Work to be completed: Nothing below is to be printed except the lines between the line holding "In2SeS in P-6m2" and the line holding "ZrMoWO$_8$ in Cm, monoclinic, +0.75%", inclusive, each exactly as it appears.

Raw data:

Content starts

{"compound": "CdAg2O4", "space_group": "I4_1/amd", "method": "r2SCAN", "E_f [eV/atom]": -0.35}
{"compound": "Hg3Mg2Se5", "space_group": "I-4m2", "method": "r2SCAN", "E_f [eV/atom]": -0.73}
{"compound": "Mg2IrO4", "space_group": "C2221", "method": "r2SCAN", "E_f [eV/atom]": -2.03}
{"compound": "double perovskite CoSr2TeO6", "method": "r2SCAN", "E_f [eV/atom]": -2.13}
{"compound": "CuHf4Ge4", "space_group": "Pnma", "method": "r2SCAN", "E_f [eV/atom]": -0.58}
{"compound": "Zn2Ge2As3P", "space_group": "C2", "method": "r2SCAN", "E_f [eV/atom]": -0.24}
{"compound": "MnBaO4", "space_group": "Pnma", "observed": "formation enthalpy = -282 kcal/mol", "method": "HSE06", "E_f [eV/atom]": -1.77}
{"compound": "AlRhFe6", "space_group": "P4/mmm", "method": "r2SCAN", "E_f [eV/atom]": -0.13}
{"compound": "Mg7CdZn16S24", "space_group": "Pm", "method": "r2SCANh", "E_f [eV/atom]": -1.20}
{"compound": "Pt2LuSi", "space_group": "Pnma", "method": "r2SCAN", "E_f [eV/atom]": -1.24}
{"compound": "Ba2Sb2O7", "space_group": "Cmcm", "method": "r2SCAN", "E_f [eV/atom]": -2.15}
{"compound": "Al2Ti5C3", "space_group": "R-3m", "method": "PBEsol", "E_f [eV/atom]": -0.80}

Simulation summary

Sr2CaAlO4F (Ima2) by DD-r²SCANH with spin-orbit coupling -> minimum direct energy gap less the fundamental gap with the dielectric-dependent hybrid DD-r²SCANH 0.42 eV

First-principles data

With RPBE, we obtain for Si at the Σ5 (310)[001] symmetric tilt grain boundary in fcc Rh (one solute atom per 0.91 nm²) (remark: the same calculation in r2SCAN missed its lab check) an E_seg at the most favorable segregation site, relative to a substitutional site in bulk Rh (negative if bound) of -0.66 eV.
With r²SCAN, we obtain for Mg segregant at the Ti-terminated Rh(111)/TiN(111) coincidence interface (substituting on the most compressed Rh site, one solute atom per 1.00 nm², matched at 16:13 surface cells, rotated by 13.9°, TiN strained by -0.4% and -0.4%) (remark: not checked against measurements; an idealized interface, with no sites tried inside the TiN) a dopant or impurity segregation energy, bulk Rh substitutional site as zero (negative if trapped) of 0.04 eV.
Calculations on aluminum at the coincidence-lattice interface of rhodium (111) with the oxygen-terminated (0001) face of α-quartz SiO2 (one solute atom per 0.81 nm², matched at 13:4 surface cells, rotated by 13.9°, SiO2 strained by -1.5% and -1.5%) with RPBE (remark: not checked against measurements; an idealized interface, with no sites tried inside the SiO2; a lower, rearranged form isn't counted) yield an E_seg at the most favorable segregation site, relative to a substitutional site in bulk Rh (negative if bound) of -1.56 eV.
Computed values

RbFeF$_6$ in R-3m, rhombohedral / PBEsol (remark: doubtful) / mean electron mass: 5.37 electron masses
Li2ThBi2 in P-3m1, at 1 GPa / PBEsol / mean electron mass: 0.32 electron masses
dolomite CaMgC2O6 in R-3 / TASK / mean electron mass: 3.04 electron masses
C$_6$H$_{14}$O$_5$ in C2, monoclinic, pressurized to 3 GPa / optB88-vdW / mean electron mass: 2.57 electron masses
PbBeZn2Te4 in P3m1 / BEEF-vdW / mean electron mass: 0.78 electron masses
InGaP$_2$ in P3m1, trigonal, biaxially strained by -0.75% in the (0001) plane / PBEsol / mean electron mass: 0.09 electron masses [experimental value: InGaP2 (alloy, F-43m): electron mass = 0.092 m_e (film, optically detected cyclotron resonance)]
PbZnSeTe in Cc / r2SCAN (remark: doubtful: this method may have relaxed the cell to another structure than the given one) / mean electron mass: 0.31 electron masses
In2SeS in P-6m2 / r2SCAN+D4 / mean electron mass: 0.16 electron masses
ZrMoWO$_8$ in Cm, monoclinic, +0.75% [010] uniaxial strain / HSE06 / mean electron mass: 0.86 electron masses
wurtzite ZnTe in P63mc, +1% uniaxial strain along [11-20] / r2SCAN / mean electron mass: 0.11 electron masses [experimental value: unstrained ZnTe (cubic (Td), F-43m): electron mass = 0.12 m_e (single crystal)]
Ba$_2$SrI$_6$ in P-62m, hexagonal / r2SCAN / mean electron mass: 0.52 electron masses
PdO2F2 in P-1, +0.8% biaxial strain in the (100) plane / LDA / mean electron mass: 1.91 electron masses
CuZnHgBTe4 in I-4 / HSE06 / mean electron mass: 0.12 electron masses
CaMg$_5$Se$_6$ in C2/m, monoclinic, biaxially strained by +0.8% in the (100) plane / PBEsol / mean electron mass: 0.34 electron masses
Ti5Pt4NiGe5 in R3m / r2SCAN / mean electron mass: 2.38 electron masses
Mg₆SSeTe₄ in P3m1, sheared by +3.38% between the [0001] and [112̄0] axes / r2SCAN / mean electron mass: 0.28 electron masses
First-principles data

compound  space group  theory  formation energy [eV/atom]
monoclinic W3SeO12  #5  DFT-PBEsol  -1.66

Content ends

Solution below:
In2SeS in P-6m2 / r2SCAN+D4 / mean electron mass: 0.16 electron masses
ZrMoWO$_8$ in Cm, monoclinic, +0.75% [010] uniaxial strain / HSE06 / mean electron mass: 0.86 electron masses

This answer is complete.